The leading virtualization platform provider, VMware, is increasingly building tools into its environment to address issues like backup and patch management, but Veeam argues that the vendor on its own can’t hit or master all the hot spots, including making it easy for administrators, and server and data center managers to manage discovering and configuring.large virtual environments.
“VMware has to provide the basic plumbing and infrastructure, and they have to compete with Microsoft and other virtual platform providers,” says Ratmir Timashev, president, CEO and co-founder of Veeam. “So they don’t have time to think about things that maybe aren’t critical for them to win the marketplace, but they are important.”
The founders of Veeam—Timashev and his partner, CTO and co-founder Andrei Baronov—are betting that’s leaving them room to replicate the success they both had with the previous company they founded, Aelita Software. Aelita provided Windows NT and Microsoft infrastructure systems management tools, managing about 5 million Windows NT to Active Directory users before it was sold to Quest Software for $150 million in 2004. As it did with Microsoft, Veeam says it is working with VMware as a partner rather than a competitor.
“There will be opportunities because the market is so fast moving, so VMware has no chance to cover all the customer needs,” Timashev says.
The first commercial fruits of their efforts have been Veeam Configurator, a deployment planning and troubleshooting tool, and Veeam Reporter, for discovering, documenting and analyzing virtualized environments. But it’s been seeding the market with a free product, FastSCP, for basic file management of virtual systems, which has so far been downloaded close to 12,000 times since it was released in October, the company says.
“Our goal is to build relationships with x86 administrators so they love our tools,” says Timashev.
It’s planning to also shortly release a product designed for backing up virtual environments.

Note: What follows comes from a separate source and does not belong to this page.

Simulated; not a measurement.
{"material": "amorphous SiO₂/largely crystalline HfO₂ with an oxide layer of 50% Ca and 50% Ce, at 10.9×10¹⁴ cations/cm²", "family": "thinner and thicker dipole layers between amorphous silica and largely crystalline hafnia", "design": {"dopant": "Ca", "codopant": "Ce", "share": 50, "cations": 12}, "added_cations_1e14_per_cm2": {"Ca": 5.44, "Ce": 5.44}, "method": "Learned potentials made this structure. NEP89 quenched the two films, and PET-MAD relaxed them, and then, with every mass set to 25 u, melted the middle of the stack at 5000 K, held it at 3200 K for 4.5 ps, cooled it to 1400 K in 9 ps and then to 100 K, and relaxed it. r²SCAN at 500 eV (PAW, Γ point, dipole correction) then relaxed it for up to 12 steps, towards 0.12 eV/Å. Atoms tagged 0 stayed where the potentials put them, and those tagged 2 moved as one body. The undoped stacks' and crystalline oxides' values were calculated beforehand in the DFT code, with the same PAW files. A threshold shift is the vacuum step of a blank, which is the same stack with a layer of HfO₂, less this stack's. The blank's layer has as many cations as this one. What HSE06 adds to the blank is taken from a blank with eight. No cell was tested for whether bonds still join the silica to the hafnia.", "check_against_measurements": "At this dose the method failed its check. With La, Al and Y, mean shifts from the blank were 0.37 V off, where predicting no shift gives 0.29, though the three came out in the measured order. From the stack with no layer, which wasn't the check's zero, they were 0.20 V off. The measured values were interpolated or scaled from other doses, and the other elements and quantities are unchecked at this one. No measured shift was compared for Ca. No measured shift was compared for Ce.", "limits": "There is no silicon channel, gate metal or fixed charge, and the layer was put at the interface by hand. The potentials have no explicit long-range electrostatics. PET-MAD's energies favour large dipoles more than r²SCAN's do, so it probably exaggerates differences between layers. The slab's free faces can set its gap. The melt's height is fixed by an assumed volume for each oxide, which the added thickness mostly repeats.", "note": "This is one small glass. Its step scatters from glass to glass by 0.6 to 1.2 V, depending on the layer, so only the mean of many is a prediction. A state's shares are as the DFT code divides it among the atoms, and another division would give other shares.", "zero_of_the_shifts": "The blank only adds HfO₂ to HfO₂, which should shift nothing, yet its vacuum step lies 0.41 ± 0.05 V from that of the stack with no layer, for an unknown cause. So the zero of these shifts is unsure by about that much, and those from the blank were mostly more negative than the measured ones.", "threshold_shift_of_all_cells_V": {"mean": -0.842, "standard_error": 0.06, "cells": 122, "mean_from_the_stack_with_no_layer": -0.416}, "r2SCAN": {"vacuum_step_hafnia_less_silica_eV": -1.891, "slab_gap_eV": 0.737, "highest_filled_state_shares": {"Si": 0.02, "O": 0.88, "Hf": 0.01, "Ca": 0.02, "Ce": 0.07}, "lowest_empty_state_shares": {"Si": 0.0, "O": 0.04, "Hf": 0.0, "Ca": 0.0, "Ce": 0.96}, "threshold_shift_V": 0.375, "largest_force_left_eV_per_angstrom": 0.612, "dopants": {"Ca": {"effective_coordination_number": 4.85, "oxygen_bond_angstrom": 2.353, "share_of_its_oxygens_on_Si": 0.81, "share_of_its_oxygens_on_Hf": 0.15}, "Ce": {"effective_coordination_number": 5.5, "oxygen_bond_angstrom": 2.267, "share_of_its_oxygens_on_Si": 0.54, "share_of_its_oxygens_on_Hf": 0.49}}, "Si_O_Si_bridges": 36, "oxygens_on_one_Si": 24, "O_O_bonds": 0}, "structure_from_the_learned_potentials": {"cell_angstrom": [10.5, 10.5, 30.0], "elements": "Si Si O O O Si O Si Si O O Si O O Si O O O O O O Si O O Si Si Si Si O O O Si O O O O Si O Si O O O O O Si O O O Si O O Si O Si O O Si O O O Si O Si O O O O O Si O Si O Hf O Hf O O O O O O O O O Hf Hf Hf Hf O O O O O O O Hf Hf Hf O O O O O Hf Hf O O O O Hf O Hf O O O Hf O Hf Hf O Hf O O Hf O O O O Hf Hf Hf O Hf O O O O O Hf O Hf O O O O O Ca O O Ca O O Ca Ce O O O Ca Ce O O O Ca Ca Ce Ce Ce O O Ce O O O O", "tags": "110100111011100001001011010000100110001000000011011111000101111100111011111111111121212121222112112221222221222212122122121212212121112121111222111111111111111111111111111111", "positions_angstrom": [[9.726, 3.075, 15.982], [5.736, 7.545, 9.396], [6.332, 1.3, 5.015], [4.132, 9.586, 12.644], [5.314, 8.679, 8.222], [4.929, 1.329, 5.869], [6.725, 5.268, 14.656], [8.697, 4.61, 10.155], [0.92, 8.969, 11.133], [9.841, 3.925, 6.742], [2.375, 6.561, 15.611], [5.46, 0.226, 15.483], [9.382, 3.311, 10.868], [1.359, 10.039, 5.262], [8.41, 9.022, 7.209], [3.289, 8.158, 5.442], [5.456, 6.79, 6.238], [4.44, 1.331, 14.882], [3.045, 9.826, 7.454], [9.927, 9.384, 6.78], [4.512, 6.4, 9.839], [8.284, 3.799, 7.204], [0.74, 5.664, 12.077], [4.032, 10.42, 19.28], [10.483, 0.13, 5.907], [9.104, 7.723, 14.922], [7.74, 1.018, 5.789], [6.879, 6.454, 6.933], [4.402, 2.863, 5.949], [0.426, 1.409, 6.777], [9.568, 0.93, 9.608], [3.821, 6.833, 6.221], [3.861, 0.31, 5.178], [7.767, 7.824, 15.927], [6.079, 2.738, 12.668], [8.003, 7.577, 6.604], [0.567, 2.962, 7.168], [3.082, 6.84, 7.699], [10.348, 2.271, 10.082], [7.867, 2.301, 6.776], [8.279, 9.181, 8.801], [9.19, 0.723, 5.036], [6.716, 6.516, 8.552], [3.444, 5.372, 5.594], [4.472, 10.071, 8.228], [1.948, 3.514, 6.594], [7.694, 5.162, 11.267], [4.53, 0.065, 9.755], [2.856, 9.693, 5.824], [2.119, 1.108, 16.889], [9.946, 9.09, 15.004], [3.36, 5.771, 8.868], [6.208, 8.046, 10.807], [2.143, 1.106, 11.594], [8.104, 3.951, 8.795], [0.556, 2.949, 8.786], [3.469, 4.04, 6.544], [1.141, 7.626, 10.272], [7.447, 10.14, 6.571], [2.752, 9.173, 14.885], [5.128, 5.69, 14.744], [1.612, 8.595, 12.618], [0.799, 6.04, 10.513], [2.094, 5.336, 9.765], [3.98, 4.497, 8.049], [5.157, 0.792, 7.402], [1.968, 0.613, 13.169], [9.776, 6.34, 15.578], [2.694, 9.666, 13.354], [7.414, 4.981, 6.508], [8.733, 10.1, 10.113], [7.461, 0.069, 10.992], [7.682, 6.524, 20.786], [4.718, 6.419, 13.337], [7.674, 1.232, 20.851], [0.588, 5.127, 19.174], [2.557, 4.324, 17.55], [2.272, 8.672, 17.61], [5.077, 6.657, 16.064], [0.743, 10.352, 19.262], [5.961, 2.653, 21.259], [9.429, 0.098, 21.051], [2.414, 9.583, 24.976], [7.702, 10.386, 19.21], [2.412, 2.899, 23.451], [2.302, 3.763, 19.46], [5.911, 8.148, 23.457], [9.438, 9.148, 19.55], [4.162, 6.744, 22.971], [7.73, 2.583, 19.316], [9.413, 9.579, 24.981], [7.662, 9.266, 23.164], [2.411, 1.522, 24.923], [9.335, 7.832, 21.295], [9.399, 4.051, 17.321], [4.164, 0.233, 24.548], [2.383, 9.136, 19.657], [9.42, 3.851, 19.556], [2.412, 6.773, 24.926], [0.662, 9.266, 23.161], [0.665, 6.745, 22.97], [7.727, 7.764, 19.193], [0.662, 4.016, 23.158], [5.912, 2.899, 23.451], [7.663, 0.232, 24.549], [2.41, 4.331, 24.978], [7.66, 6.746, 22.97], [2.58, 5.366, 20.686], [4.161, 1.495, 22.967], [7.663, 5.482, 24.55], [0.665, 1.494, 22.965], [9.412, 2.898, 23.451], [5.041, 9.562, 16.573], [5.914, 4.327, 24.98], [5.894, 0.153, 21.018], [4.162, 5.483, 24.552], [7.664, 1.494, 22.966], [3.603, 8.093, 16.325], [0.663, 5.482, 24.549], [9.413, 6.769, 24.924], [0.676, 1.209, 20.863], [4.163, 4.017, 23.163], [4.108, 7.742, 19.236], [9.412, 8.148, 23.455], [2.429, 7.865, 21.326], [4.165, 9.269, 23.16], [9.412, 1.518, 24.92], [9.412, 5.311, 21.046], [2.413, 8.149, 23.454], [4.155, 1.317, 20.834], [0.663, 0.233, 24.547], [5.946, 7.823, 21.289], [4.192, 6.623, 20.892], [9.409, 2.632, 21.291], [5.912, 9.577, 24.985], [0.633, 2.59, 19.35], [9.413, 4.329, 24.978], [2.41, 2.632, 21.284], [6.08, 3.752, 19.319], [6.524, 1.248, 16.259], [0.645, 6.442, 20.847], [5.913, 1.517, 24.918], [7.663, 4.017, 23.161], [5.91, 6.768, 24.926], [7.788, 5.157, 19.171], [3.575, 1.807, 11.495], [5.583, 4.871, 11.626], [2.416, 0.116, 21.15], [6.201, 4.247, 17.321], [9.134, 5.118, 13.224], [9.836, 9.312, 11.059], [8.6, 7.314, 13.451], [2.843, 2.805, 15.718], [0.779, 10.273, 16.683], [6.389, 10.104, 14.283], [0.622, 7.811, 19.46], [8.6, 3.386, 14.838], [2.335, 6.523, 13.367], [7.491, 5.854, 16.894], [9.595, 9.282, 17.578], [1.82, 10.252, 10.692], [9.751, 1.496, 16.303], [8.177, 10.229, 16.107], [6.526, 8.173, 12.983], [6.314, 2.896, 14.729], [5.423, 0.633, 11.602], [5.883, 9.259, 19.289], [0.962, 2.106, 11.229], [5.701, 5.352, 20.511], [0.958, 5.563, 16.869], [0.671, 3.731, 15.511], [4.373, 4.258, 14.806], [9.897, 5.661, 9.782], [4.193, 2.845, 19.339]]}, "structure_after_r2SCAN": {"cell_angstrom": [10.5, 10.5, 30.0], "elements": "Si Si O O O Si O Si Si O O Si O O Si O O O O O O Si O O Si Si Si Si O O O Si O O O O Si O Si O O O O O Si O O O Si O O Si O Si O O Si O O O Si O Si O O O O O Si O Si O Hf O Hf O O O O O O O O O Hf Hf Hf Hf O O O O O O O Hf Hf Hf O O O O O Hf Hf O O O O Hf O Hf O O O Hf O Hf Hf O Hf O O Hf O O O O Hf Hf Hf O Hf O O O O O Hf O Hf O O O O O Ca O O Ca O O Ca Ce O O O Ca Ce O O O Ca Ca Ce Ce Ce O O Ce O O O O", "tags": "110100111011100001001011010000100110001000000011011111000101111100111011111111111121212121222112112221222221222212122122121212212121112121111222111111111111111111111111111111", "positions_angstrom": [[10.014, 2.229, 15.542], [5.682, 7.522, 9.362], [6.332, 1.3, 5.015], [3.856, 8.847, 12.306], [5.314, 8.679, 8.222], [4.929, 1.329, 5.869], [6.923, 4.557, 14.455], [8.536, 4.525, 10.231], [0.836, 8.896, 11.046], [9.841, 3.925, 6.742], [2.599, 5.844, 15.022], [5.744, -0.774, 14.905], [9.387, 3.25, 10.902], [1.359, 10.039, 5.262], [8.41, 9.022, 7.209], [3.289, 8.158, 5.442], [5.456, 6.79, 6.238], [4.737, 0.364, 14.333], [3.045, 9.826, 7.454], [9.927, 9.384, 6.78], [4.429, 6.473, 9.836], [8.284, 3.799, 7.204], [1.049, 5.405, 11.956], [4.328, 9.462, 18.8], [10.483, 0.13, 5.907], [9.43, 6.865, 14.58], [7.74, 1.018, 5.789], [6.879, 6.454, 6.933], [4.402, 2.863, 5.949], [0.426, 1.409, 6.777], [9.649, 0.92, 9.579], [3.821, 6.833, 6.221], [3.861, 0.31, 5.178], [8.02, 7.001, 15.498], [6.414, 1.856, 12.676], [8.003, 7.577, 6.604], [0.567, 2.962, 7.168], [3.082, 6.84, 7.699], [10.418, 2.243, 10.093], [7.867, 2.301, 6.776], [8.279, 9.181, 8.801], [9.19, 0.723, 5.036], [6.716, 6.516, 8.552], [3.444, 5.372, 5.594], [4.472, 10.071, 8.228], [1.948, 3.514, 6.594], [7.303, 4.846, 11.2], [4.484, -0.035, 9.782], [2.856, 9.693, 5.824], [2.411, 0.467, 16.476], [10.242, 8.229, 14.668], [3.342, 5.771, 8.847], [6.199, 8.147, 10.737], [2.262, 1.007, 11.553], [8.104, 3.951, 8.795], [0.556, 2.949, 8.786], [3.469, 4.04, 6.544], [1.067, 7.541, 10.197], [7.447, 10.14, 6.571], [2.8, 8.613, 14.657], [5.302, 4.905, 14.499], [1.325, 8.469, 12.551], [0.77, 5.945, 10.466], [1.994, 5.289, 9.571], [3.98, 4.497, 8.049], [5.157, 0.792, 7.402], [2.128, 0.381, 13.146], [9.986, 5.493, 15.373], [2.604, 9.298, 13.205], [7.414, 4.981, 6.508], [8.757, 10.125, 10.046], [7.484, 0.129, 10.851], [8.001, 5.534, 20.298], [4.929, 5.694, 13.126], [7.991, 0.238, 20.368], [0.932, 4.155, 18.683], [2.869, 3.453, 17.006], [2.536, 7.774, 17.212], [5.219, 5.754, 15.898], [1.076, 9.379, 18.848], [6.287, 1.663, 20.763], [9.748, -0.881, 20.59], [2.735, 8.569, 24.486], [7.996, 9.385, 18.774], [2.733, 1.885, 22.961], [2.628, 2.767, 18.905], [6.232, 7.134, 22.966], [9.76, 8.178, 19.102], [4.483, 5.73, 22.48], [8.065, 1.586, 18.824], [9.734, 8.565, 24.491], [7.982, 8.252, 22.674], [2.732, 0.508, 24.433], [9.619, 6.837, 20.803], [9.789, 3.124, 16.919], [4.485, -0.781, 24.058], [2.718, 8.163, 19.246], [9.755, 2.874, 19.072], [2.733, 5.759, 24.436], [0.983, 8.252, 22.671], [0.986, 5.731, 22.48], [8.014, 6.729, 18.65], [0.983, 3.002, 22.668], [6.233, 1.885, 22.961], [7.984, -0.782, 24.059], [2.731, 3.317, 24.487], [7.981, 5.732, 22.48], [2.933, 4.364, 20.139], [4.482, 0.481, 22.477], [7.984, 4.468, 24.06], [0.986, 0.48, 22.475], [9.733, 1.884, 22.96], [5.302, 8.626, 16.034], [6.234, 3.313, 24.49], [6.194, -0.835, 20.536], [4.483, 4.469, 24.062], [7.984, 0.48, 22.476], [3.794, 7.283, 15.872], [0.984, 4.468, 24.058], [9.734, 5.755, 24.434], [0.998, 0.25, 20.392], [4.484, 3.003, 22.673], [4.417, 6.795, 18.791], [9.733, 7.134, 22.965], [2.748, 6.842, 20.858], [4.486, 8.255, 22.669], [9.733, 0.504, 24.429], [9.747, 4.33, 20.552], [2.734, 7.135, 22.964], [4.465, 0.341, 20.339], [0.984, -0.781, 24.057], [6.275, 6.832, 20.794], [4.518, 5.62, 20.412], [9.737, 1.643, 20.804], [6.233, 8.563, 24.495], [0.948, 1.608, 18.849], [9.734, 3.315, 24.488], [2.72, 1.654, 20.77], [6.409, 2.75, 18.847], [6.82, 0.186, 15.736], [0.994, 5.442, 20.35], [6.234, 0.503, 24.428], [7.984, 3.003, 22.671], [6.23, 5.754, 24.436], [8.095, 4.159, 18.701], [3.698, 1.705, 11.583], [5.33, 3.497, 11.696], [2.747, -0.87, 20.719], [6.532, 3.223, 16.84], [9.849, 4.219, 13.071], [9.769, 9.269, 11.007], [9.05, 6.347, 13.118], [3.034, 1.875, 14.915], [1.111, 9.522, 16.394], [6.507, 9.034, 13.631], [0.94, 6.836, 18.998], [8.818, 2.646, 14.522], [2.778, 6.508, 12.774], [7.771, 5.063, 16.521], [9.878, 8.439, 17.18], [1.787, 10.178, 10.669], [10.046, 0.644, 15.784], [8.54, 9.348, 15.665], [6.956, 6.829, 12.47], [6.606, 2.141, 14.692], [5.535, -0.231, 11.693], [6.182, 8.269, 18.825], [1.038, 2.043, 11.263], [6.018, 4.365, 20.01], [1.319, 4.693, 16.385], [0.881, 2.937, 14.922], [4.64, 3.426, 14.375], [9.729, 5.641, 10.016], [4.519, 1.874, 18.839]]}, "run_times": ["melt and quench of 2 cells with the learned potential PET-MAD, 64 runs (174 atoms): 2,897 to 6,172 s each on 4 vCPUs (AMD EPYC, Intel Xeon).", "r²SCAN relaxation, 128 runs (174 atoms): 492 to 6,508 s each on 16 vCPUs (AMD EPYC, Intel Xeon).", "HSE06 single point, 3 runs (174 atoms): 1,021 to 1,399 s each on 16 vCPUs (Intel Xeon)."]}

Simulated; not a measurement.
{"formula": "Al2O3", "space_group": "R-3c", "property": "a dopant's or impurity's charge states, levels and formation energy", "of": {"defect": "Br on O's site"}, "series": ["Guests on O's site in Al2O3 (R-3c)", "Br on O's site in different crystals"], "results": {"r²SCAN": {"method": {"name": "r²SCAN supercell at one k-point, searched from several starting structures in PBEsol, corrected for its size, and set against HSE06's band edges, with the energies of the states that are stable or nearly so from a larger supercell of 190 atoms", "program": "VASP 6.6.1 for the supercells and the alignment of the band edges, and our DFT code for the host's permittivities, gap in HSE06 and competing phases, with our own scripts for the search, the relaxations and the size correction", "known_error": "As it's run here, 16 levels of single donors were 0.12 eV from measured ones on average, or 39% of their mean depth. It gave no value for 4 more, which may be the harder ones. The tests of the method as it's run here weren't blind: the calculation, and our rules for which values count, were refined after results on those cases had been seen, though nothing was fitted to them. With earlier builds and no larger supercell, a blind test missed our pass mark on 20 donors, whose depths were 0.15 eV from measured ones on average (75% of the mean depth). Formation energies were checked only for 8 interstitial 3d metals in Si, and were 0.43 eV (16%) from measured ones on average, and mostly too low.", "formation_energies": "They are VASP's, all lowered by 0.13 eV, which is our DFT code's difference from it on single points at a charge of +1, each with its own elements. That is because VASP's PAW files here are lighter."},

After server consolidation, back up ranks high on organizations’ reasons for going virtual, but, says Timashev, it has to get much better for people to start using virtualization for the purposes of high availability and quick recovery.
Datastor Ltd., VMware’s official distributor in New Zealand and a VMware Accredited Consultancy with a professional services arm, is using Veeam’s Reporter and FastSCP tools in its customer engagements.
“The amount of time it takes to complete some of the mundane tasks associated with implementing a virtualization solution continually leads us to investigate potential solutions that will speed up our delivery timeframes without sacrificing the quality of our solutions,” says technical services manager Otto le Roux. The Veeam toolsets, he says, allows Datastor to automate various cumbersome tasks and cuts down on implementation time frames.
Another challenge Veeam says companies are in for is monitoring chargebacks for the applications and the resources they consume running on virtual servers.
“We hear about chargebacks in just about every call that we do,” says George Sidoris, VP of sales. “These are some of the largest organizations in the world, and they are going to be faced with that.”
The company acknowledges that the market for virtualization management tools is a crowded one. There are hundreds of vendors, from small start-ups to well-established names in the systems management sector, interested in a piece of the pie. Veeam contends that many of the established names may be supporting virtualization in their tool-sets, but haven’t made the transition to really thinking about development from the standpoint of a virtual world.
“You have to change your mentality,” says Timashev. “it will be difficult for the physical systems management vendors to really understand this. Our difference is we will be native virtualization.” As for start-ups with similar goals, “we invite and respect good competition from the virtual world,” he says.